Module 7 Lesson 4: Context Window Tuning
Stability over scope. Why lowering your context window can actually make your AI feel faster and more stable.
Context Window Tuning: Less is More
In Module 4, we learned that the Context Window is the AI's "Short-Term Memory." While it's tempting to set this to 100,000 words, doing so can kill your performance.
Here is how to tune num_ctx for maximum stability.
1. The VRAM-to-Context Equation
Every token in the context window consumes VRAM.
- Small Context (2,048): Very light. The model is very stable even on 8GB RAM.
- Medium Context (8,192): Standard. Fits on most modern GPUs.
- Large Context (32,768+): Heavy. Might push a 12GB GPU into the "Slow Zone" (System RAM).
2. Why Tune Down?
If you are building a simple chat bot or a translation tool, you do not need 8,000 tokens of memory.
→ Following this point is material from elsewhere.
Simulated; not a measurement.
{"formula": "SiC", "space_group": "P6_3mc", "property": "a dopant's or impurity's charge states, levels and formation energy", "of": {"defect": "Ge on C's site", "site": ["C", "2b", "1/3", "2/3", 0.4381]}, "series": ["Guests on C's site in SiC (P6_3mc)", "Ge on C's site in different crystals"], "results": {"r²SCAN": {"method": {"name": "r²SCAN supercell at one k-point, searched from several starting structures in PBEsol, corrected for its size, and set against HSE06's band edges, with the energies of the states that are stable or nearly so from a larger supercell of 184 atoms", "program": "VASP 6.6.1 for the supercells and the alignment of the band edges, and our DFT code for the host's permittivities, gap in HSE06 and competing phases, with our own scripts for the search, the relaxations and the size correction", "known_error": "As it's run here, against 16 measured levels of s and p elements on a site (12 in Si or Ge), this method was 0.09 eV off on average, or 7% of the gap (34% at worst), where guessing mid-gap is 31% off. That passed our mark. It gave no value for 2 more. The tests of the method as it's run here weren't blind: the calculation, and our rules for which values count, were refined after results on those cases had been seen, though nothing was fitted to them. Formation energies were checked only for 8 interstitial 3d metals in Si, and were 0.43 eV (16%) from measured ones on average, and mostly too low.", "formation_energies": "They are VASP's, all lowered by 0.15 eV, which is our DFT code's difference from it on single points at a charge of 0, each with its own elements. That is because VASP's PAW files here are lighter."}, "values": {"host_band_gap_in_HSE06_eV": 3.14, "stable_charges": [1, 0], "further_charges_may_be_stable": true, "transition_levels": [{"charges": "+1/0", "above_valence_band_eV": 0.65, "below_conduction_band_eV": 2.49}], "formation_energy_with_fermi_level_at_valence_band_top_eV": {"+1": 3.45, "0": 4.1}, "formation_energy_with_fermi_level_in_mid_gap_eV": 4.1, "growth_for_these_energies": {"favours_the_defect": "most", "chemical_potentials_from_elements_at_0_K_eV": {"Ge": 0.0, "C": -0.59}, "in_equilibrium_with": ["elemental Ge", "elemental Si"]}, "unpaired_electrons": {"+1": 1, "0": 0}, "capture_of_a_carrier": {"charge_before": 1, "captures": "electron", "zero_phonon_line_eV": 2.49, "relaxation_energy_eV": 0.28, "mean_phonon_energy_meV": 87, "huang_rhys_factor": 3.2, "classical_barrier_to_nonradiative_capture_eV": 4.46, "emission_peak_if_radiative_eV": 2.22, "emission_width_at_300_K_eV": 0.38}}, "bader_charges": {"method": "Bader's partition of r²SCAN's density in our DFT code, on VASP's structures and spins, in units of e. They are usually much smaller than formal charges.", "by_the_cell's_charge": {"+2": {"guest": -1.5, "atom_that_it_replaces": -2.89, "nearest_neighbours": [{"element": "Si", "count": 4, "mean_charge": 2.69, "in_the_perfect_crystal": 2.89}]}, "+1": {"guest": -1.85, "atom_that_it_replaces": -2.89, "nearest_neighbours": [{"element": "Si", "count": 4, "mean_charge": 2.7, "in_the_perfect_crystal": 2.89}]}, "0": {"guest": -2.22, "atom_that_it_replaces": -2.89, "nearest_neighbours": [{"element": "Si", "count": 4, "mean_charge": 2.72, "in_the_perfect_crystal": 2.89}]}}}, "second_code": {"method": "Our DFT code repeated the stable states in r²SCAN as single points on VASP's structures and spins, with its own PAW files and its own energies of the elements. It then searched each for a lower electronic state, with the spin free and the atoms held. The structures, the band edges, any change in a larger supercell and any hydrogen-like estimate are taken from the first calculation, so those aren't checked.", "levels_above_valence_band": {"(+1/0)": {"VASP_eV": 0.65, "dft_eV": 0.62, "difference_as_percent_of_the_gap": -0.9}}, "formation_energy_from_the_elements_in_mid_gap": {"VASP_eV": 4.84, "dft_eV": 4.69, "difference_as_percent": -3.1}, "search_by_charge": {"+2": "It found no state more than 0.05 eV lower.", "+1": "It found no state more than 0.05 eV lower.", "0": "It found no state more than 0.05 eV lower."}}, "g0w0": {"method": "Our DFT code ran G₀W₀ from r²SCAN, without spin–orbit coupling, on the host's own cell, with a k-mesh of 6×6×2, and on the defect's closed shells, with the supercell's 96 sites and one k-point. A closed shell's quasiparticle gives the level with the atoms held, and our own code corrects that for the cell's size, taking its charge as a point. VASP's energy of the relaxation that follows is added where an electron leaves, and subtracted where one arrives. A level that takes several electrons at once is the mean of its steps. These levels weren't converged in the cell's size or checked against measurements, and a d or f level can depend strongly on the functional from which G₀W₀ starts.", "host's_gap_eV": 3.47, "levels": {"(+1/0)": {"r²SCAN's_level_as_percent_of_HSE06's_gap": 21, "G₀W₀'s_level_above_its_valence_band_eV": 0.47, "as_percent_of_its_gap": 14, "steps": [{"from_charge": 0, "to_charge": 1, "G₀W₀'s_level_with_the_atoms_held_eV": 0.26, "r²SCAN's_relaxation_energy_eV": 0.27, "change_in_a_larger_supercell_eV": -0.05}]}}}}, "HSE06": {"method": {"name": "HSE06 supercell at one k-point, with the atoms relaxed from where r²SCAN left them after a search in PBEsol, and corrected for its size, with r²SCAN's changes of energy in a larger supercell of 184 atoms", "program": "Our DFT code, after the semilocal runs in VASP 6.6.1, with our own scripts for the search, the relaxations and the size correction", "known_error": "As it's run here, against 18 measured levels of s and p elements on a site (13 in Si or Ge), this method was 0.08 eV off on average, or 9% of the gap (36% at worst), and mostly too high, where guessing mid-gap is 32% off. That passed our mark. The tests of the method as it's run here weren't blind: the calculation, and our rules for which values count, were refined after results on those cases had been seen, though nothing was fitted to them."}, "values": {"host_band_gap_eV": 3.14, "stable_charges": [2, 1, 0], "transition_levels": [{"charges": "+2/+1", "above_valence_band_eV": 0.02, "below_conduction_band_eV": 3.12}, {"charges": "+1/0", "above_valence_band_eV": 0.4, "below_conduction_band_eV": 2.74}], "capture_of_a_carrier": {"charge_before": 1, "captures": "electron", "zero_phonon_line_eV": 2.74, "relaxation_energy_eV": 0.32, "mean_phonon_energy_meV": 86, "huang_rhys_factor": 3.8, "classical_barrier_to_nonradiative_capture_eV": 4.51, "emission_peak_if_radiative_eV": 2.42, "emission_width_at_300_K_eV": 0.41}}}, "DD-RSH-CAM": {"method": {"name": "DD-RSH-CAM supercell at one k-point, with the atoms relaxed from where r²SCAN left them after a search in PBEsol, and corrected for its size, with r²SCAN's changes of energy in a larger supercell of 184 atoms", "program": "Our DFT code, after the semilocal runs in VASP 6.6.1, with our own scripts for the search, the relaxations and the size correction", "known_error": "As it's run here, against 16 measured levels of s and p elements on a site (13 in Si or Ge), this method was 0.10 eV off on average, or 10% of the gap (42% at worst), and mostly too high, where guessing mid-gap is 31% off. That passed our mark. It gave no value for 2 more. The tests of the method as it's run here weren't blind: the calculation, and our rules for which values count, were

By setting PARAMETER num_ctx 2048 in your Modelfile:
- Lower VRAM usage: You might be able to run a "smarter" model (like 14B instead of 8B) because you saved VRAM on the context window.
- Faster TTFT: The model spent less time "pre-calculating" the memory buffer.
3. When to Tune UP?
You should only increase the context window for these tasks:
- Code Review: When you need the AI to see 10 large files at once.
- Legal/Academic Synthesis: Reading and comparing multiple PDFs.
- Creative Writing: Writing a long chapter where the AI needs to remember what happened on page 1.
4. How to Change Context Safely
If you are moving to a large context (e.g., 64,000), follow these steps:
- Check your total VRAM.
- Calculate the math: A 64k context for Llama 3 can take ~4GB of extra VRAM.
- Subtract and Test: If your model is 5GB and your context is 4GB, you need 9GB total. If you have 8GB VRAM, the model will be extremely slow.
Recommendation: Increase context in increments of 4096 and check ollama ps to see how much memory is being claimed.
Key Takeaways
- Context usage is dynamic: It grows as the conversation gets longer.
- Lowering num_ctx frees up VRAM for larger, smarter models.
- Increasing num_ctx above 16k requires a high-end GPU or Mac Studio.
- Always match your context window to the specific task—never use "Max" by default.